Friday, September 26, 2008

Many changes

Many changes were made tonight, with quite a few exciting new bits of functionality. But, before I go into detail on any of those, let me start off with this:

[    3.193058] e100: eth0: e100_probe: addr 0xfbfff000, irq 10, MAC addr 00:02:b3:36:7d:72
[ 3.193229] 3c59x 0000:02:0c.0: enabling device (0000 -> 0003)
[ 3.193300] PCI: Found IRQ 11 for device 0000:02:0c.0
[ 3.193386] 3c59x: Donald Becker and others.
[ 3.193451] 0000:02:0c.0: 3Com PCI 3c905C Tornado at e0814000.
[ 3.314350] *** EEPROM MAC address is invalid.
[ 3.314411] 3c59x: vortex_probe1 fails. Returns -22
[ 3.314479] 3c59x: probe of 0000:02:0c.0 failed with error -22


We have, indeed, successfully bothered the 3c905 network card to cause it to go away and get off our bus. It wasn't the cleanest solution, but it did work. It turns out that if you set the BARs on a card to garbage, Linux will set them to non-garbage on card probe, and since we can't trap on 0xCF8/0xCFC accesses, those were *two* of the methods that we planned to use to bother this card gone. But, Linux will surely listen to you if you ask often enough; so, we asked the card every 64msec to stop responding to requests. This creates a race; it had better be the case that Linux does PCI enumeration more than 64msec before it loads the 3c905 driver, or else we will be hosed.

I'm not sure if there is a clean way to do this; suggestions would be appreciated. This works, at least, for the time being.

There were many more things that happened tonight, though.
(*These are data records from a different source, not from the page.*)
First-principles data

formula, space group, theory, modulus of rigidity (G) [GPa], modulus of elasticity [GPa]
Ca2Au3In5, Cmc21, r2SCAN+rVV10, 23, 63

First-principles data

We ran PBE on NbTaCu2S6 (Pmc21, #26) and found that its maximum distance from Ta to its first-shell neighbors is 2.811 Å.
We ran LDA on NiCoSi4 (R-3m, #166) (+1% [11-20] uniaxial strain) and found that its electronic DOS in a window of about ±0.4 eV centered on the Fermi energy is 0.214 states/eV per atom.
When phosphorus (P) (Cmce, #64) is calculated with optB88-vdW, the electronic DOS in a window of about ±0.2 eV centered on the Fermi energy is 0.019 states/eV per atom.
We ran PBEsol on MgZn6O7 (C2/m) (-2.4% uniaxial strain along [010]) and found that its cell volume per atom is 9.6 Å³/atom.
When CrZrN2 (R-3m, #166) (at p = 6 GPa) is calculated with PBEsol, the unit-cell parameter a is 3.120 Å, the unit-cell parameter c is 14.00 Å, the ρ_calc is 7.227 g/cm³, the avg. NN distance rNN is 2.116 Å and the average distance from the Cr site to its 6 nearest neighbors is 2.084 Å.
When ordered Ta0.5Nb0.5Ru (P4/mmm, #123) is calculated with PBEsol, the elastic constant C13 is 199.2 GPa, the elastic constant C33 is 351.1 GPa, the elastic constant C44 is 79.92 GPa, the ν_VRH is 0.346, the longitudinal sound velocity vl (polycrystalline) is 5.400 km s⁻¹ and the transverse acoustic velocity vT in polycrystalline form is 2.621 km s⁻¹.
We ran SevenNet-l3i5 (machine-learned potential) on AlInO3 (R3c) (remark: without LO-TO splitting) and found that its highest Γ-point phonon frequency is 669 cm⁻¹.
When ε-bismuth(III) oxide ((100) plane strained biaxially by -1%) is calculated with PBEsol, the maximum distance from Bi to its first-shell neighbors is 2.496 Å and the strain along the (100) plane normal is 1.131 %.
We ran PBE on a 2D sheet of cadmium chloride (CdCl2) (in-plane uniaxial ε = +3%, ⊥ shortest lattice translation, other dimensions kept constant) and found that its strain energy is 2.842 meV per atom and its uniaxial stress (tension positive) is 0.764 N/m.
When MoSiC2 (P3m1, #156) ((0001) plane strained biaxially by +1.6%) is calculated with PET-OMat-S (machine-learned potential), the strain energy is 6.155 meV per atom and the mean in-plane stress (negative in compression) is 5.005 GPa.
We ran vdW-DF2 on ReMo3S8 (Imm2, #44) ((010) plane strained biaxially by +2%) and found that its electronic DOS in a window of about ±0.4 eV centered on the Fermi energy is 0.346 states/eV per atom.
When ZnHgCdSe3 (P3m1, #156) is calculated with PBEsol (remark: doubtful), the Voigt–Reuss–Hill shear modulus is 16.76 GPa, the Hill Young's modulus EH is 45.62 GPa, the elastic constant C11 is 78.33 GPa, the elastic constant C12 is 42.31 GPa, the elastic constant C13 is 39.30 GPa and the elastic constant C33 is 94.59 GPa.
We ran PBE+SOC on D022 tantalum trialuminide (I4/mmm, #139) (at p = 4 GPa) and found that its electronic DOS in a window of about ±0.2 eV centered on the Fermi energy is 0.141 states/eV per atom.
When WGeO4 (Pnna) (-1% biaxial strain in the (010) plane) is calculated with PBE, the electron effective mass is 1.84 m₀.
We ran PBEsol on CdCa2H6 (I4/mmm, #139) (remark: without LO-TO splitting) and found that its highest Γ-point phonon frequency is 1376 cm⁻¹.
We ran GLLB-SC on BeCdZnS3 (P3m1) and found that its mh* (harmonic average over directions) is 0.579 m₀.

Simulation summary

PBEsol predicts that cadmium ejected from its lattice site in GaAs under an applied strain of −2.5% has a pair relaxation volume ΔV_rel of -11.9 Å3.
Simulation summary

Ir self-diffusion along the coincidence interface of Ir(111) with N-terminated TiN(111), commensurate 16:13 interface supercell, rotated 13.9°, TiN strained 0.8%/0.8%; RPBE (remark: the same calculation in r2SCAN missed its lab check; an idealized interface); V_Ir migration barrier along [-101] 1.82 eV; V_Ir migration barrier along [1-21] 1.82 eV; Em of the Ir self-interstitial along [-101] 1.50 eV; Em of the Ir self-interstitial along [1-21] 1.50 eV
lattice diffusion of Ir in Ir; RPBE (remark: the same calculation in r2SCAN missed its lab check); migration barrier of the Ir vacancy 2.49 eV; migration barrier of the Ir self-interstitial 0.10 eV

Calculated properties

| Compound | Symmetry | Case | Functional | Remark | Result | expt. |
|---|---|---|---|---|---|---|
| 10H-SiC | P3m1, trigonal | -2.4% [0001] uniaxial strain | DFT-PBEsol | - | mean atomic volume 10.2 A^3/atom | unstrained SiC (P3m1): volume 10.34 Å³/atom (diffraction) |
| ScInNP | P3m1, trigonal | - | DFT-PBE | - | mean atomic volume 19.8 A^3/atom | - |
| PdCoFe | Pmm2, orthorhombic | - | SevenNet-l3i5 (machine-learned potential) | doubtful: it relaxed to a cell whose proportions differ from the given one's by over 8% | formation energy from the elements -0.02 eV/atom | - |
| LiGaAsCl | I212121 | at 1.5 GPa | DFT-PBE | - | mean atomic volume 22.4 A^3/atom | - |
| Zr₂TiHfO₈ | I-42m, tetragonal | +1.5% biaxial strain parallel to (001) | B3LYP | - | computed band-gap energy 5.29 eV | - |
| Cu2ZnSnO4 | P-3m1 | at 8 GPa | DFT (LDA) | - | spin polarisation near the Fermi level -25.24 %; maximum site-projected spin moment 0.142 Bohr magnetons | - |
| NbCo2Ni | P4/mmm | - | PET-OMat-S (machine-learned potential) | - | arithmetic mean of the Voigt and Reuss shear moduli 59.98 GPa; Young's modulus E in the Hill approximation 161.7 GPa; elastic modulus C11 273.4 GPa; elastic modulus C12 117.0 GPa; elastic modulus C13 151.1 GPa; elastic modulus C33 216.7 GPa | - |
| Ni₂Co₄FeMn | P3m1, trigonal | +1% biaxial strain parallel to (0001) | MEAM (force field) | - | mean atomic volume 11.4 A^3/atom | - |
| GaBP₂ | P3m1, trigonal | +1% biaxial strain parallel to (0001) | PW91 | without LO-TO splitting | highest optical phonon frequency at Γ 692 cm-1 | - |
| alpha-quartz SiO₂ | P3₁21, trigonal | +1% biaxial strain parallel to (11-20) | HSE03 | - | computed smallest direct gap 7.499 eV | unstrained SiO2 (P42/mnm): optical gap 8.75 eV (single crystal, 290 K, optical absorption threshold) |
| Zn₃HgS₃Se | P3m1, trigonal | - | DFT-PBEsol | - | computed smallest direct gap 0.773 eV | - |
| sulvanite NbCu₃S₄ | P-43m, cubic | - | DFT-PBE | - | hole effective mass (harmonic mean over directions) 0.831 m0 | - |
| VScAs₂Br₂ | Pm, monoclinic | +0.5% [010] uniaxial strain | PBE+D3(BJ) | - | computed band-gap energy 0.60 eV | - |
| Li4CaHgSn2 | R-3m | - | vdW-DF-cx | - | formation energy from the elements -0.48 eV/atom | - |
| ZrSi2O6 | C222 | at 4.5 GPa | PET-OMAD-S (machine-learned potential) | - | mean atomic volume 16.3 A^3/atom | - |
| NiScO₃ | P4mm, tetragonal | under 6 GPa | DFT-PBEsol | - | unit cell dimension a 3.546 Å; unit-cell parameter c 3.969 Å; ρ 5.044 g/cc; average nearest-neighbor distance 1.887 Å; shortest bond length from O to its first coordination sphere 1.801 Å; first-shell O bond distance (max.) 1.888 Å | - |
| GaNbS4 | R-3m | on the lattice of InNbS4 | DFT-PBEsol | - | computed band-gap energy 0.00 eV | - |
| TiSiC₂ | R3m, rhombohedral | - | DFT-PBE | - | average vF 1.739 10⁵ m/s | - |
| YLaO₃ | P-3m1, trigonal | +2.4% biaxial strain parallel to (0001) | DFT (LDA) | - | ΔE vs. the undeformed cell 11.34 meV per atom; mean in-plane normal stress in the tension-positive convention 5.207 GPa | - |
| In4Te2SeS | Fmm2 | +2% biaxial strain in the (010) plane | PET-OMat-S (machine-learned potential) | - | mean atomic volume 32.1 A^3/atom | - |
| Sn₄SSe₂Te | Pmmm, orthorhombic | - | DFT-r2SCAN | - | first-shell S bond distance (max.) 3.047 Å | - |
| antifluorite Li₂Te | - | - | DFT-PBE | - | mean atomic volume 23.0 A^3/atom | volume 22.93 Å³/atom (diffraction) |
| Ag₂MgSiTe₄ | Fmm2, orthorhombic | - | HSE06@PBE | - | computed band-gap energy 1.38 eV | - |
| ZrAlLaO₅ | Amm2, orthorhombic | under 6 GPa | DFT (LDA) | - | hole effective mass (harmonic mean over directions) 4.408 m0 | - |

In particular:

  • SMI handlers now have enable routines -- instead of poking the hardware directly, you can smi_register_handler(...); smi_enable_event(...);. Much cleaner code, much more portable.
  • Structured packet support was added. If you put some magic values in the registers, then poke the GBL_RLS (BIOS request) bit on the southbridge like an ACPI handler would do, then you can make requests of NetWatch. You can even give it a logical address, and it'll do lookups just as if it were the kernel! Blame Jacob for that... ;)
  • We can now scan and probe devices on the PCI bus, with a relatively abstract method.
  • Output routines were unified -- now instead of deciding whether to call puts or dolog, you can call the function pointers output and its formatted friend, outputf and you'll get the Right Thing no matter whether you are in the loader or the aseg code itself.


The code is now much cleaner, and more extensible. Look forward to lwIP coming this weekend, or at least a small network driver.